There is a lot of ground to cover on this. I’ll see what I can do.
First of all, a disclaimer: I don’t have a lot of experience working with the OpenCV stereo calibration algorithms, so take everything I say with a grain of salt.
I’m going to keep the first pass brief, because I don’t know what you do/don’t know.
Intrinsics: The intrinsic parameters describe physical properties of a given camera + lens pairing and include the focal length, and optical image center. These parameters describe how 3D points in the camera reference frame project to the image sensor.
Note that the focal length units are pixels, as is the image center. Intrinsics are assumed to not change, which means that if you have an adjustable zoom or focus you must lock it down (preferably physically) so that it doesn’t change after you calibrate the intrinsics. The camera intrinsics are often represented in matrix form, and is commonly called the camera matrix. The camera matrix is typically written as a C or K.
Extrinsics: The extrinsic parameters include 3 rotation angles and 3 translation values. These parameters describe the position and orientation of a camera in some 3D reference frame. Note that origin of the camera reference frame is the nodal point, which corresponds to the pinhole of the theoretical pinhole camera.
While it is possible to estimate the values for both intrinsic and extrinsic parameters (either from measurement or provided specifications), calibration will almost always give better results.
If I were doing this I’d approach it something like this:
- Calibrate intrinsics for each camera separately.
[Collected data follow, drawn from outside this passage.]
First-principles data

Compound, Space group, Case, Theory, Remark, Result, lab value
Ge6Sn2Se7Te, Pm, +1.5% biaxial strain in the (001) plane, DFT (r2SCAN), -, volume 25.7 Å3/atom, -
KH3F4, "R-3c, no. 167", "ε_[1-100] = +4.5%, uniaxial", PBE+D4, -, me* 0.61 m₀, -
ZrTiO4 (zirconium titanate), "Cmmm, no. 65", "ε_[001] = -1.5%, uniaxial", hybrid DFT (HSE06), -, calculated lowest direct bandgap 3.819 eV, "unstrained ZrTiO4 (alloy, Pbcn): band gap 3.65 eV (diffuse reflectance at room temperature)"
GeSiO4, "F-43m, no. 216", -, SCAN, -, volume 19.0 Å3/atom, -
TiGeO4, Cmmm, +1% biaxial strain in the (010) plane, DFT-PBEsol, without LO-TO splitting, highest-frequency Γ mode without LO–TO splitting 784 cm⁻¹, -
zinc-blende magnesium monoxide, -, -, vdW-DF2, -, enthalpy of formation -3.04 eV/atom, "MgO (NaCl type, Fm-3m): formation enthalpy -601.7 kJ/mol, or -3.118 eV/atom (298 K)"
NiI2 (nickelous iodide), "C2/m, no. 12", "ε_[100] = -0.8%, uniaxial", rVV10, -, net magnetization 0.00 μB/atom, -
Cu2NiZr2F14, C2/m, -, DFT (r2SCAN), -, largest on-site spin moment 1.780 μB, -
Hf₂Sn₂S₇Te (space group #8) (at 6 gigapascals) was studied in DFT-r2SCAN, where its volume equals 22 Å³/atom.
CdMgSeTe (space group #123) was studied in PET-OMAD-S (machine-learned potential), where its volume equals 24 Å³/atom.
DFT results

HSE06 hybrid DFT gives C₆H₁₄Cl₂Na₂O₉S₂ (C2/c, #15) a calculated bandgap in the monolayer limit of 6.79 eV.
r²SCAN+rVV10 gives ordered Sn₀.₅Ge₀.₅S₂ (C2/m, #12) a calculated bandgap in the monolayer limit of 1.27 eV, a calculated minimum direct band gap of the monolayer of 1.50 eV and a calculated monolayer band gap with spin-orbit coupling of 1.27 eV.
r²SCAN+U+rVV10 predicts that iron(II) bromide (C2/m, #12) has a calculated bandgap in the monolayer limit of 2.60 eV and a calculated lowest spin-allowed direct gap of the isolated layer of 2.71 eV.
HSE06 hybrid DFT predicts that vanadium disulfide (P6₃/mmc, #194) has a calculated bandgap in the monolayer limit of 0.58 eV.
r²SCAN+rVV10 gives NaAuBr₄·2H₂O (Pnma, #62) a calculated bandgap in the monolayer limit of 1.56 eV and a calculated monolayer band gap with spin-orbit coupling of 1.52 eV.
r²SCAN+rVV10 gives Nb₂IrTe₆ (C2/m, #12) a calculated bandgap in the monolayer limit of 0.00 eV.
HSE06 hybrid DFT predicts that titanium tribromide (P1̄, #2) has a calculated bandgap in the monolayer limit of 2.47 eV.
HSE06 hybrid DFT gives LiWCl₆ (P1, #1) a calculated bandgap in the monolayer limit of 1.37 eV.
HSE06 hybrid DFT gives barium hexafluorophosphate (P4̄m2, #115) a calculated bandgap in the monolayer limit of 10.25 eV.
HSE06 hybrid DFT gives LuSeI (Pmmn) a calculated bandgap in the monolayer limit of 3.16 eV.
HSE06 hybrid DFT predicts that La2(C3H2O6)3·6H2O (R32) has a calculated bandgap in the monolayer limit of 5.89 eV.
HSE06 hybrid DFT predicts that ThTe₂Br₂ (C2/m, #12) has a calculated bandgap in the monolayer limit of 2.18 eV.
r²SCAN+rVV10 predicts that V₃S₂ (I4/mmm, #139) has a calculated bandgap in the monolayer limit of 0.00 eV.
HSE06 hybrid DFT gives C₆H₈AgBrN₂ (P2₁/c, #14) a calculated bandgap in the monolayer limit of 4.11 eV.
HSE06 hybrid DFT gives Sn2SeS3 (R-3m) a calculated bandgap in the monolayer limit of 2.05 eV.
HSE06 hybrid DFT predicts that chromium disulfide (P6₃/mmc, #194) has a calculated bandgap in the monolayer limit of 1.18 eV.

Calculated properties

* Lu2TiO5 (Pnma), (001) surface, ending in O over Lu: r²SCAN offset of occupied surface levels above the VB edge 0.91 eV, half the trace of the surface stress tensor (tensile positive) 2.2 N/m
* Al6Ca10Ge9 (R-3m), (01-12) facet, outermost layer Al, subsurface Ge, from the bulk band edges: HSE conduction band minimum below the vacuum level 3.24 eV
* Ag3P11 (Cm), (20-1) facet, outermost layer Ag, subsurface P, from the bulk band edges: HSE VBM depth below vacuum 5.24 eV
* InSbSe3 (Pnma), (103) surface, ending in Se over Sb, Se, 2 Se, Se, InSe and Sb: r2SCAN+rVV10 surface relaxation Δz of the outer Se atoms (relative to the slab center, outward positive) 0.39 Å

- Calibrate the stereo configuration using the intrinsics you calibrated (note that the flags parameter defaults to FIX_INTRINSIC in the stereoCalibrate() call - this causes it to use the intrinsics you pass in and will not re-compute them.)
- Do whatever validation you need to do so that you can trust the R and T results you get.
Note that the R and T parameters describe a transformation from the camera 1 coordinate frame to the camera 2 coordinate frame. So you might be looking for your translation vector [0,16,0] in the T, but you won’t find it written that way. Assuming your translation measurement is accurate, you would expect the length of the translation vector to be the same as the length of your vector (16), but it will transformed depending on what R is, so you will get something different (not just a translation along a single axis.) And what you actually get depends on how you chose your coordinate system. (does your X,Y,Z agree with OpenCV? Is your rotation around the correct axis?)
I prefer doing the camera calibration offline / as a separate step for a few reasons. It’s a more complex problem to solve, so doing it separately lets you focus on getting high quality results without being constrained as you would by doing it in-situ. Also it probably makes the stereo (extrinsics) part easier because you don’t require a large number of input images with different calibration target position/orientations. (which you would need to get good intrinsics)
This is all assuming you want to use OpenCV as the framework. If so, it’s best to buy in to the framework and let OpenCV do the work for you. Trying to estimate / measure things yourself is fraught - if for no other reason because you have to make sure you are representing the reuslts in the same way that OpenCV would. (And really the calibration algorithms are going to give you far more accurate results, I promise.)